PHOENIX — On March 7, the Oakland A’s honored the legacy of Japanese American baseball prior to their Cactus League game against the Seattle Mariners at Phoenix Municipal Stadium.

That date marked the 70th anniversary of the opening of Zenimura Field in the Gila River internment camp, located about 40 miles south of Phoenix during World War II, where some 13,000 Japanese Americans were detained.

Japanese Americans already had a long tradition of community baseball leagues, and teams were formed in the camps to help boost the internees’ spirits. These teams sometimes played against teams from towns near the camps.

The game featured Japanese American baseball pioneers who competed on — and helped build — the historic Zenimura Field: pitcher Tets Furukawa, shortstop Masao Iriyama and second baseman Kenso Zenimura, whose father, Kenichi is widely considered the “father of Japanese American baseball.” Each threw out a ceremonial first pitch.

Kenso Zenimura also played for the Hiroshima Carp of Japan’s Central League in 1953.

Two A’s players from Japan took part in the ceremony: reliever Hideki Okajima and shortsop Hiroyuki Nakajima. (“The A’s now officially have two –kajima’s,” Susan Slusser of The San Francisco Chronicle wrote.)

More than 4,000 people attended the game, in which Oakland beat Seattle 7-3. Nakajima had two hits, drove in a run and stole a base.

The game also featured Japanese American baseball trivia, contests and promotional giveaways.  The Nisei Baseball Research Project, a non-profit founded to preserve the history of Japanese American baseball, offered an informational display at the stadium.

Festivities included renditions of “The Star-Spangled Banner” by a kimono-clad Yuko Elliot and “Take Me Out to the Ballgame” by Ken Koshio.

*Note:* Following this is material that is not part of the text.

11.639, -12.548], [-2.717, 9.323, -12.546], [3.13, 4.632, -12.44], [-0.579, 5.728, -12.441], [1.146, 8.068, -12.341], [1.406, 2.291, -12.342], [-0.047, 5.321, -10.408], [3.046, 5.288, -10.408], [-1.493, 8.002, -10.442], [0.032, 0.034, -10.442], [-3.064, 10.718, -10.404], [-4.552, 7.969, -10.405], [1.492, 7.985, -10.379], [1.51, 2.627, -10.38], [-1.494, 11.553, -9.793], [-3.044, 8.911, -9.792], [1.511, 6.189, -9.776], [-0.037, 3.541, -9.776], [3.068, 3.514, -9.764], [-1.574, 6.227, -9.765], [-0.006, 8.891, -9.707], [-4.605, 11.531, -9.708], [1.528, 6.201, -7.887], [-0.016, 3.549, -7.887], [-1.519, 11.545, -7.879], [-3.063, 8.894, -7.878], [-1.548, 6.221, -7.88], [3.076, 3.539, -7.88], [-0.006, 8.886, -7.85], [-4.61, 11.534, -7.851], [-1.552, 4.44, -7.254], [1.532, 4.426, -7.253], [-3.077, 7.116, -7.243], [-0.004, 7.099, -7.246], [-0.004, 1.774, -7.246], [-3.065, 12.423, -7.243], [-1.537, 9.777, -7.233], [-4.604, 9.761, -7.233], [-3.07, 12.43, -5.352], [-0.002, 1.777, -5.355], [-1.539, 9.769, -5.346], [-4.612, 9.763, -5.347], [0.0, 7.1, -5.355], [-3.073, 7.108, -5.352], [1.536, 4.437, -5.36], [-1.541, 4.438, -5.36], [-1.537, 11.542, -4.712], [1.539, 0.888, -4.719], [0.002, 8.879, -4.719], [-3.075, 8.88, -4.712], [1.538, 6.213, -4.719], [-1.538, 6.214, -4.718], [3.075, 3.551, -4.718], [-0.002, 3.552, -4.719], [-1.538, 11.543, -2.832], [1.538, 0.888, -2.832], [0.0, 8.879, -2.832], [-3.076, 8.879, -2.832], [1.538, 6.215, -2.832], [-1.538, 6.215, -2.832], [3.076, 3.552, -2.832], [0.0, 3.552, -2.832], [0.0, 10.655, -2.209], [-3.076, 10.655, -2.209], [-3.076, 5.327, -2.209], [-1.538, 7.991, -2.209], [-1.538, 2.664, -2.209], [0.0, 5.327, -2.209], [0.0, 0.0, -2.209], [1.538, 2.664, -2.209], [0.0, 10.655, -0.315], [-3.076, 10.655, -0.315], [-3.076, 5.327, -0.315], [-1.538, 7.991, -0.315], [-1.538, 2.664, -0.315], [0.0, 5.327, -0.315], [0.0, 0.0, -0.315], [1.538, 2.664, -0.315], [-1.538, 11.543, 0.315], [1.538, 0.888, 0.315], [0.0, 8.879, 0.315], [-3.076, 8.879, 0.315], [1.538, 6.215, 0.315], [-1.538, 6.215, 0.315], [3.076, 3.552, 0.315], [0.0, 3.552, 0.315], [-1.538, 11.543, 2.203], [1.538, 0.888, 2.203], [0.0, 8.879, 2.203], [-3.076, 8.879, 2.203], [1.538, 6.215, 2.203], [-1.538, 6.215, 2.203], [3.076, 3.552, 2.203], [0.0, 3.552, 2.203], [-3.076, 12.431, 2.826], [0.0, 1.776, 2.826], [-1.538, 9.767, 2.826], [-4.614, 9.767, 2.826], [0.0, 7.103, 2.826], [-3.076, 7.103, 2.826], [1.538, 4.44, 2.826], [-1.538, 4.44, 2.826], [-3.079, 12.424, 4.726], [-0.018, 1.778, 4.714], [-1.529, 9.768, 4.716], [-4.61, 9.762, 4.714], [-0.005, 7.105, 4.716], [-3.069, 7.104, 4.717], [1.528, 4.43, 4.715], [-1.547, 4.44, 4.728], [-1.522, 11.541, 5.368], [1.51, 0.88, 5.337], [0.002, 8.888, 5.349], [-3.063, 8.873, 5.345], [1.515, 6.199, 5.342], [-1.533, 6.226, 5.371], [3.07, 3.539, 5.355], [-0.015, 3.558, 5.36], [1.495, 0.883, 7.211], [-3.039, 8.881, 7.225], [3.06, 3.533, 7.243], [-0.036, 3.563, 7.253], [1.507, 6.185, 7.224], [0.031, 8.895, 7.232], [-1.507, 11.542, 7.264], [-1.522, 6.233, 7.272], [-3.088, 10.659, 7.741], [-3.074, 5.314, 7.767], [1.501, 2.662, 7.805], [3.054, 5.299, 7.814], [-1.491, 8.044, 7.923], [-4.539, 7.995, 7.918], [4.578, 2.644, 7.953], [-0.035, 5.317, 7.976], [-3.249, 10.899, 9.54], [-2.875, 5.005, 9.574], [1.571, 2.468, 9.654], [2.889, 5.535, 9.668], [-4.239, 7.995, 9.827], [-1.324, 8.261, 9.838], [-1.799, 13.04, 9.895], [-0.424, 5.266, 9.959], [-1.569, 10.438, 11.204], [-2.455, 6.678, 11.231], [2.681, 3.67, 11.292], [-4.512, 10.047, 11.281], [-0.138, 3.206, 11.307], [0.39, 7.092, 11.335], [-3.331, 12.008, 11.71], [0.143, 1.027, 11.733], [0.918, 4.981, 11.731], [-2.069, 4.533, 11.815], [-4.114, 7.988, 11.863], [-1.258, 8.397, 11.882], [-1.124, 3.783, 13.2], [-5.22, 10.888, 13.214], [0.636, 6.049, 13.218], [-3.203, 7.29, 13.229], [-1.453, 9.577, 13.234], [2.675, 2.592, 13.361], [-0.669, 1.591, 13.78], [-2.759, 5.12, 13.772], [-4.844, 8.645, 13.749], [0.988, 4.016, 13.782], [-1.103, 7.5, 13.795], [-3.118, 11.067, 13.862], [-1.886, 12.806, 14.253], [2.214, 5.708, 14.247], [1.394, 1.776, 14.277], [-0.668, 5.318, 14.24], [0.125, 9.221, 14.257], [-2.744, 8.852, 14.258], [-0.16, 10.351, 15.727], [3.962, 3.27, 15.73], [1.902, 6.818, 15.722], [-1.912, 8.06, 15.737], [-3.944, 11.62, 15.76], [0.157, 4.517, 15.717], [-3.556, 9.395, 16.226], [0.572, 2.31, 16.245], [-1.488, 5.852, 16.225], [0.182, 8.267, 16.237], [-1.85, 11.838, 16.251], [2.251, 4.733, 16.218], [-1.461, 9.616, 16.705], [2.66, 2.524, 16.715], [0.604, 6.063, 16.7], [-3.208, 7.306, 16.711], [-5.247, 10.869, 16.723], [-1.141, 3.768, 16.705], [-3.482, 8.441, 18.184], [0.625, 1.342, 18.191], [-1.422, 4.893, 18.178], [-0.616, 8.811, 18.179], [-2.664, 12.368, 18.191], [1.44, 5.259, 18.175], [-2.262, 10.153, 18.66], [1.845, 3.049, 18.681], [-0.202, 6.597, 18.661], [-3.141, 6.353, 18.672], [-5.19, 9.904, 18.684], [-1.084, 2.798, 18.667], [-0.174, 10.359, 19.168], [3.933, 3.258, 19.17], [1.891, 6.805, 19.153], [-1.914, 8.063, 19.155], [-3.965, 11.608, 19.167], [0.139, 4.506, 19.165], [-2.183, 9.189, 20.631], [1.909, 2.085, 20.643], [-0.142, 5.632, 20.634], [-3.946, 6.892, 20.636], [-5.993, 10.444, 20.645], [-1.884, 3.348, 20.633]]}}], "notes_on_the_results": {"notes": ["the search could add or remove atoms at the chemical potentials given, as if from a reservoir, and the interface energy includes what that gained; had the two crystals been their only source, with pure elements left over, the same cells would give 2.40 J/m², or less if those elements reacted in turn"]}, "run_times": ["structure search with the learned potential PET-MAD, 3 runs (167 to 257 atoms): 1,058 to 1,431 s each on 16 vCPUs (AMD EPYC).", "r²SCAN relaxation in our DFT code (238 atoms): 393 s on 16 vCPUs (AMD EPYC).", "r²SCAN single point in our DFT code (238 atoms): 1,029 s on 16 vCPUs (Intel Xeon)."]}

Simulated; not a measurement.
{"formula": "Rb2NaAlCl6", "space_group": "Fm-3m", "property": "spin–orbit splittings at the band edges", "method": {"name": "r²SCAN with spin–orbit coupling", "program": "dft", "known_error": "In our tests on 11 semiconductors with no atom heavier than tellurium, r²SCAN's split-off energies were typically 5% under the measured ones (in Carrier and Wei, arXiv:cond-mat/0403409), while its gaps are usually too narrow, and its spin splittings have had only one test against measurement (Sakano et al., arXiv:1205.3005)."}, "notes": ["The bands, and so the gap, were made self-consistent with spin–orbit coupling, with no atom moved.", "The crystal has an inversion, which with time reversal keeps every level twofold, so no band's spins are split.", "The remaining notes are on the crystal's structure and ground state.", "The gap of a halide in r²SCAN+rVV10 is typically 25 to 35% too narrow, by our tests."], "values": {"r²SCAN_gap_without_the_coupling_eV": 5.05, "r²SCAN_gap_with_the_coupling_eV": 5.03, "valence_top_at": "Γ", "conduction_bottom_at": "Γ", "valence_split_off_energy_eV": 0.067, "valence_spin_splitting_meV": 0, "valence_spin_splitting_coefficient_α_eV_Å": 0, "conduction_spin_splitting_meV": 0, "conduction_spin_splitting_coefficient_α_eV_Å": 0}, "structure": {"cell": {"a": 10.018}, "sites": [["Rb", "8c", 0.25, 0.25, 0.25], ["Na", "4a", 0, 0, 0], ["Al", "4b", 0.5, 0.5, 0.5], ["Cl", "24e", 0.2679, 0, 0]], "relaxed_in": "r²SCAN+rVV10", "starting_structure": "a calculated one from the Materials Project"}, "ground_state": {"method": "r²SCAN+rVV10", "program": "dft", "energy_above_hull_meV_per_atom": 0, "magnetic_order": "none"}, "notes_on_the_results": {"notes": ["Without the coupling, the valence edge at Γ is a threefold level. With it, the edge there is fourfold, counting spins, and a twofold level lies 67 meV lower, which is the split-off energy.", "Without the coupling, the conduction edge isn't a threefold level that lies clear of the other bands, so it gets no split-off energy."]}, "run_times": {"this_property": ["r²SCAN single point, 2 runs (10 atoms): 5 s (4×4×4 k-mesh) and 7 s (6×6×6 k-mesh) on 4 vCPUs (AMD EPYC).", "r²SCAN single point with band energies, 2 runs (10 atoms, 4×4×4 k-mesh): 4 s (bands at 2 k-points) and 9 s (bands at 20 k-points) on 4 vCPUs (AMD EPYC).", "r²SCAN+SOC single point with band energies (10 atoms, 4×4×4 k-mesh, with a search for the band edges over many further k-points): 3 s on 16 vCPUs (Intel Xeon).", "Together these used 2.5 vCPU-minutes."]}}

Bill Staples Jr. sold copies of his book “Kenichi Zenimura: Father of Japanese American Baseball” and also took part in a presentation on March 9 at the Chandler Sunset Library, “From Internment to Hope: Arizona Celebrates Japanese American Baseball,” featuring Kenso Zenimura, Furukawa and Iriyama. A proclamation declaring March 7-13 “Japanese American Baseball Week in Chandler” was received from Mayor Jay Tibshraeny, and pitcher Lowell Bailey was in attendance. Bailey and Furukawa were star pitchers in a 1945 game that Kenichi Zenimura called “the most thrilling moment at Gila.”